At the same time, ad targeting and measurement are getting more challenging as social platforms contend with a number of exterior disruptions, namely Apple making its Identifier for Advertisers (IDFA) an opt-in feature by default. IDFA is a unique identifier embedded in the iPhone maker’s devices that helps companies keep tabs on consumer habits. Since Apple introduced the changes as part of an iOS update over the summer, marketers have felt a hit to performance, spurring some to seek other methods of engaging consumers. Google’s plans to deprecate third-party cookies, a bedrock ad-targeting method, is expected to further complicate digital strategies once it goes into effect in 2023.
“The digital landscape is evolving with iOS15 and eventually a cookieless world,” Stef Smith, head of paid social at Dentsu, said in a press statement. “The one-size fits all approach to performance media is over as clients demand impactful progress for privacy centric measurement.”
Snap missed on revenue expectations in the third quarter, a stumble it largely attributed to the IDFA tweaks. The Snapchat owner piloted an alternative measurement solution from Apple called SKAdNetwork, or SKAN, earlier this year, but eventually found the tool frustrating. Snap Chief Business Officer Jeremi Gorman told analysts on a call discussing the earnings that, over time, SKAN results started to meaningfully diverge from those produced by other first- and third-party measurement solutions.

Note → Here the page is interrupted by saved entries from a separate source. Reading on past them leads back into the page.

# Learned estimates of DFT results for real and hypothetical materials (not calculations)

Crystal  Space group  Case  Theory  Remark  Result
Ge2ON2(110) with a SrO(100) overlayer, lattice match 2  -  -  ML-r2SCAN+rVV10  this method failed a lab check  work of separation 1.57 J/m²
Rh2Si on O-terminated diamond(001)  -  -  ML-r²SCAN  -  interface energy -1.08 J/m²
Sr0.5Pb0.5Zr0.25Hf0.75O3/CaZrO3 interface (substrate: KTaO3(001))  -  -  an ML model of a dielectric-dependent hybrid + spin-orbit coupling  this method failed a lab check  electron barrier from the first layer into the second 1.11 eV
BeInGaS4  P-6  -  ML-r2SCAN, quasi-harmonic to first order  -  mean linear thermal expansion at 300 K by r2SCAN 7.1 10⁻⁶/K
amorphous 54.4SiO2–20.9Al2O3–19MgO–5.7Ga2O3 (mol%)  -  -  ML-r²SCAN  a learned potential made the glass  static dielectric constant 6.57
amorphous 51.8SiO2–17.6Ta2O5–30.6ZrO2 (mol%)  -  -  ML-r2SCAN+rVV10  a learned potential made the glass  Young's modulus 78 GPa
Ca4La6Al2Ga6Ni3  Cmcm  -  ML-r²SCAN  -  resistivity at 300 K 193 μΩ cm
(100)-oriented TaNbSiO7 surface  P213  -  ML-RPBE  -  adsorption energy of C by RPBE 3.79 eV
TiMnB4  Pbam  -  ML-r²SCAN  -  resistivity at 300 K 35.9 μΩ cm
BaCd15Be8O24  P1  -  ML-r²SCAN  -  shear modulus 37.5 GPa
Fe3Si5  P-4n2  -  ML-r²SCAN  -  bulk modulus 198 GPa
Hf3Zr3RhSb2  P-62m  -  ML-r²SCAN  -  bulk modulus 131 GPa
Ac3Ag3As4  I-43d  V_Ag defect, in the growth environment that most promotes this defect  ML-r2SCAN with HSE06 band edges  further charges may be stable  formation energy with Fermi level in mid gap 0.04 eV
Ta4Si  C2  -  ML-r²SCAN  -  resistivity at 300 K 154 μΩ cm
CaY2Po4  C2/m  -  ML-HSE06 with spin-orbit coupling  -  estimated band gap 0.91 eV
Ba2SrWO6  C2/m  La_Sr defect  ML-r2SCAN with HSE06 band edges  further charges may be stable  transition level above valence band (+1/0) 3.96 eV
AgCoSe2  C222  (010) surface  ML-r²SCAN  -  surface energy 0.31 J/m²
MgHg2Te2S  Cmc21  -  ML-r²SCAN  -  formation energy -0.55 eV per atom
In0.375Al0.625P/Al0.875Ga0.125As on InP(110)  -  -  ML-HSE06 + spin-orbit coupling  this method failed a lab check  hole barrier from the first layer into the second -0.26 eV
TlGeF5  C2/c  -  ML-r²SCAN  -  mean electron effective mass 0.83 electron masses
V5HgAs4Pb2O23  P-1  -  ML-r2SCAN+U and HSE06  -  static dielectric constant 19.3
amorphous SiO2/HfO2 with an oxide layer of 75% Pb and 25% Ag  -  -  ML-r²SCAN  a learned potential made the glass; this method failed a lab check; the HfO2 is largely crystalline  threshold shift -0.926 V
largely disordered PbPd on amorphous HfO2 with 2 O/nm² between them  -  -  ML-r²SCAN  a learned potential made the glass  unrelaxed work of separation 1.65 J/m²
K4F2TiGe4O13  P4nc  -  ML-r²SCAN  -  estimated band gap 2.83 eV
β-(AlxGa1−x)2O3 (x = 0.375)/β-Al1.5In0.25Ga0.25O3 interface (substrate: β-Al1.25In0.5Ga0.25O3(−201))  -  -  an ML model of a dielectric-dependent hybrid + spin-orbit coupling  this method failed a lab check  hole barrier from the first layer into the second 0.12 eV
ScNi2/Si(111), with Ge segregated at the interface  -  -  ML-r2SCAN with HSE06 band edges  this method failed a lab check  electron barrier 0.39 eV
MnAs2F12  P-1  -  ML-r2SCAN+U+rVV10  -  mean electron effective mass 0.81 electron masses
BaCa2H6  P21  -  ML-r²SCAN  -  formation energy -0.60 eV per atom
ZrCuPd2  Pmmn  -  ML-r²SCAN  -  formation energy -0.61 eV per atom
CsCaAs4  F-43m  -  ML-r²SCAN  -  plasma frequency 3.40 eV
BiSbTeO6  P-1  -  ML-HSE06  -  estimated band gap 3.54 eV
a-C79H21 (density 1.873 g/cm³)  -  -  ML-r2SCAN+rVV10  a learned potential made the glass  formation energy 0.36 eV/atom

The latest performance and measurement partnership with Dentsu could help alleviate some advertisers’ concerns and provide them a clearer view of how their efforts are resonating with Snapchat’s typically young user base. Agency clients will have access to resources such as “enhanced media ROI learning agendas, platform expansion adoption tactics, and bespoke privacy-centric insights,” per the release.

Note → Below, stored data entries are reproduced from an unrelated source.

Estimates, from a fitted model

Columns: ML-estimated enthalpy of formation [eV/atom]; ML-estimated bulk modulus [GPa]
K3MoN3 -0.48 37.0
C3K (I4/mcm) 0.12 24.7
B13Pr4Ti12V21 -0.42 149
PH5 0.05 3.63
AsF3 -2.2 9.1
Te0.8S0.2H1.5 0.00 10.1
BiS0.13Se0.87I -0.36 23.3
Tl9O2 -0.29 29.8
Cl3MoRb (Pm-3m) -1.6 16.9
CeFN -2.9 129
Li0.6Co0.94Na0.06O2 -1.5 110
Au17Si4 -0.01 137
NbO3 -2.6 108
AgAsS -0.11 50.0
Nb0.7821Hf0.0499B2 -0.71 271
Sn0.83Sr0.17Te -0.53 40.1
ML-r2SCAN+rVV10 gives amorphous Si60B30Pd10 oxynitride with 50% N (remark: a learned potential made the glass) a material density of 2.83 g/cm3.

ML-r2SCAN+rVV10 gives Si$_{25.9}$B$_{7.6}$W$_{2.7}$Al$_{1.9}$O$_{37.1}$N$_{24.7}$ glass (remark: a learned potential made the glass) a material density of 2.98 g/cm3.

ML-r2SCAN+rVV10 predicts that glassy Ca-Ge-La (21 at.% Ge and 18 at.% La, balance Ca) (remark: a learned potential made the glass) has a material density of 2.87 g/cm3.

ML-r2SCAN+rVV10 predicts that Ge-S-In glass (34 at.% S and 20 at.% In, balance Ge) (remark: a learned potential made the glass) has a material density of 4.74 g/cm3.

ML-r2SCAN+rVV10 predicts that Se-As-S glass (34 at.% As and 4 at.% S, balance Se) (remark: a learned potential made the glass) has a material density of 4.32 g/cm3.

ML-r2SCAN+rVV10 predicts that amorphous Ti61Sc26Ba13 oxide (remark: a learned potential made the glass) has a material density of 4.17 g/cm3.

ML-r2SCAN+rVV10 gives magnesium zirconium gallium tin oxide glass (Mg$_{0.57}$Zr$_{0.27}$Ga$_{0.12}$Sn$_{0.04}$O$_{1.37}$) (remark: a learned potential made the glass) a material density of 4.31 g/cm3.

ML-r2SCAN+rVV10 gives silicon zinc boron oxide glass (Si$_{0.62}$Zn$_{0.19}$B$_{0.19}$O$_{1.715}$) (remark: a learned potential made the glass) a material density of 2.57 g/cm3.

1L-SnS/Pt3Sn (111)
functional: ML-r2SCAN+rVV10
unrelaxed work of adhesion: 1.67 J m-2

1L-SnS/1T-TaSe2
functional: ML-r2SCAN+rVV10
unrelaxed work of adhesion: 0.36 J m-2

1L-GaTe/IrTe2
functional: ML-r2SCAN+rVV10
unrelaxed work of adhesion: 0.27 J m-2

1L-MoS2/WSi2 (110)
functional: ML-r2SCAN+rVV10
unrelaxed work of adhesion: 0.95 J m-2

1L-MoTe2/Au (111)
functional: ML-r2SCAN+rVV10
unrelaxed work of adhesion: 0.77 J m-2

1L-α-In2Se3 (tetrahedral In down)/CoSi2 (110)
functional: ML-r2SCAN+rVV10
unrelaxed work of adhesion: 0.82 J m-2

monolayer phosphorene on Ir(111)
functional: ML-r2SCAN+rVV10
unrelaxed work of adhesion: 3.42 J m-2

1L-MoSSe (S side down)/NbSe2
functional: ML-r2SCAN+rVV10
unrelaxed work of adhesion: 0.31 J m-2

monolayer SnS on W(100)
functional: ML-r2SCAN+rVV10
unrelaxed work of adhesion: 4.72 J m-2

1L-InSe/Rh (100)
functional: ML-r2SCAN+rVV10
unrelaxed work of adhesion: 1.89 J m-2

1L-ZrNCl/VN (100)
functional: ML-r2SCAN+rVV10
unrelaxed work of adhesion: 0.54 J m-2

1L-HfSe2/Ru (10-11)
functional: ML-r2SCAN+rVV10
unrelaxed work of adhesion: 1.45 J m-2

Estimates, from a fitted model

For each compound: ML-estimated thermal conductivity [W/(m K)]; ML-estimated formation energy [eV per atom]; ML-estimated Debye temperature [K]
Fe₂PC₅ = 17.4 0.14 630
SiGa₂O₅ = 6.5 -2.6 600
MgSnAg₂ = 63 -0.17 200
SnCd₂ = 37.8 -0.01 180
Ba₃AlSb₃ = 0.84 -1.0 180
Nd₀.₀₂Yb₀.₉₈VO₄ = 4.18 -3.1 420
Ga₃Ni = 31.7 -0.31 350
Ce₃Ni₄Sn₁₃ = 16.7 -0.48 240
Ba₃GaSb₃ = 0.86 -1.0 180
Ba₅Sn₂As₆ = 0.96 -1.0 210
Sr₀.₂₈Ge₀.₇₂Se = 0.90 -0.79 220
NdSO = 3.27 -2.9 350
orthorhombic Na₃PO₄ (space group Imm2, No. 44) = 2.58 -2.5 480
VCdSe₃ = 0.82 -0.67 190
Rb2Be3Mg2Br12 = 0.62 -1.6 150
BaK₂SnSe₄ = 0.92 -1.4 170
ML estimates for possibly hypothetical materials:

- CsBiMnSe3 (space group No. 63): ML-r²SCAN+rVV10 phonon free energy Fph(100 K) 10.6 meV per atom
- barium cuprate (space group No. 63), neutral vacant Cu site, Cu-rich: ML-r2SCAN change in net magnetisation 1.01 Bohr magnetons
- SrGa2Ge12Rh6 (space group No. 190): ML-r2SCAN ε2 at 0.75 eV excluding the intraband (Drude) term 32.6
- K6InGaSb2As2 (space group No. 2): ML-r²SCAN+rVV10 shifted to the HSE06 gap long-wavelength refractive index 2.68
- NH4In4I5 (space group No. 38): ML-r²SCAN+rVV10 splitting of the top two valence bands 0.179 eV
- InZr2(PO4)3 (space group No. 167): ML-r²SCAN shifted to the HSE06 gap predicted offset of the absorption onset above the band gap 0.036 eV
- CsNd2CuS4 (space group No. 63): ML-DD-r²SCANH (remark: 4f levels left out) minimum direct energy gap less the fundamental gap with the dielectric-dependent hybrid DD-r²SCANH 0.048 eV
- AgNiPO4 (space group No. 82), at 300 K: ML-r2SCAN lattice thermal diffusivity αL 0.91 mm²/s
- YSCl (space group P21/c): ML-HSE06 predicted Eg^dir 4.01 eV
- Zr8ScTi2Al11 (space group No. 123): ML-r2SCAN total solar absorptance of an opaque surface 42.7 %
- RbSr2RuO5 (space group No. 71): ML-r²SCAN shifted to the HSE06 gap n (E ∥ c, λ = 589 nm) 2.28
- KTl2AlF6 (space group No. 166): ML-r2SCAN me*[001] 0.81 m_0
- Er2NiAs2 (space group P63/mmc): ML-r2SCAN (remark: 4f moments left out) largest atom-resolved magnetic moment 0.136 Bohr magnetons
- Ba2IrGa7 (space group No. 115): ML-r2SCAN R(450 nm) 54.6 %
- Ag2Rh2SeS3 (space group No. 166): ML-r2SCAN frequency ω of the strongest infrared-active mode 311 cm-1
- C12H14O4Ga (space group No. 9): ML-HSE06 predicted SOC-corrected band gap 4.97 eV
- Ni5OCl8 (space group P-1): ML-r²SCANh magnetic moment 0.001 μB per atom
- Sr6V3Si2Pd6Pt3 (space group No. 38): ML-r2SCAN figure of merit ρ0λ 39.2 ×10⁻¹⁶ Ω m²
- lithium hexafluoroantimonate (space group No. 225): ML-HSE06 refractive index n 1.362
- Sc10VC5S4N2 (space group No. 166): ML-r2SCAN elastic constant C13 75 GPa
- ScNbCo2Sb2 (space group No. 31): ML-r2SCAN me*[001] 1.35 m_0
- MgFeCoNiC (space group No. 187): ML-r2SCAN R(650 nm) 53.1 %
- AgLaO2 (space group Pma2), at 300 K: ML-r2SCAN median relaxation time τ of the heat carriers 7.9 ps
- Cu4Si3 (space group No. 38): ML-r2SCAN R(650 nm) 67.9 %
- Ag4Zn (space group No. 71): ML-r2SCAN volume-specific absorption cross-section σ_abs/V of a small sphere in H₂O (700–1350 nm) 0.668 μm²/μm³
- Zr2TiMnNbCu (space group No. 164): ML-r2SCAN atomization energy per atom 5.02 eV per atom
- YbPb (space group P4/mmm), (001) surface: ML-r2SCAN average surface stress (fxx + fyy)/2 (positive in tension) -0.14 N/m
- Zn10SnMo (space group No. 193): ML-r2SCAN ε2 at 1 eV excluding the intraband (Drude) term 50.5
- C4H12ClSi (space group P42/m): ML-r²SCAN+rVV10 mh* (DOS) 11.9 m_0
- Sc4NiRu2Sn (space group No. 166): ML-r2SCAN real part of the relative permittivity at 633 nm 2.2
- Nd4Al7InAs7P (space group P1): ML-r2SCAN unscreened Drude plasma energy 2.31 eV
- Fm-3m AgCl(111) on Fd-3m ZnRh2O4(111): ML-r²SCAN+rVV10 minimum atom–atom distance between film and substrate 2.20 Å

The news builds on other collaborations between Snap and Dentsu. The two work together on a measurement lab that draws on the agency group’s media effectiveness teams; a performance product council; performance optimization offerings; and custom performance and insights reports. Dentsu’s Attention Economy research program, which formed in 2018, last month produced a report that claimed Snapchat’s video ad formats attract more user attention compared to other top social media apps.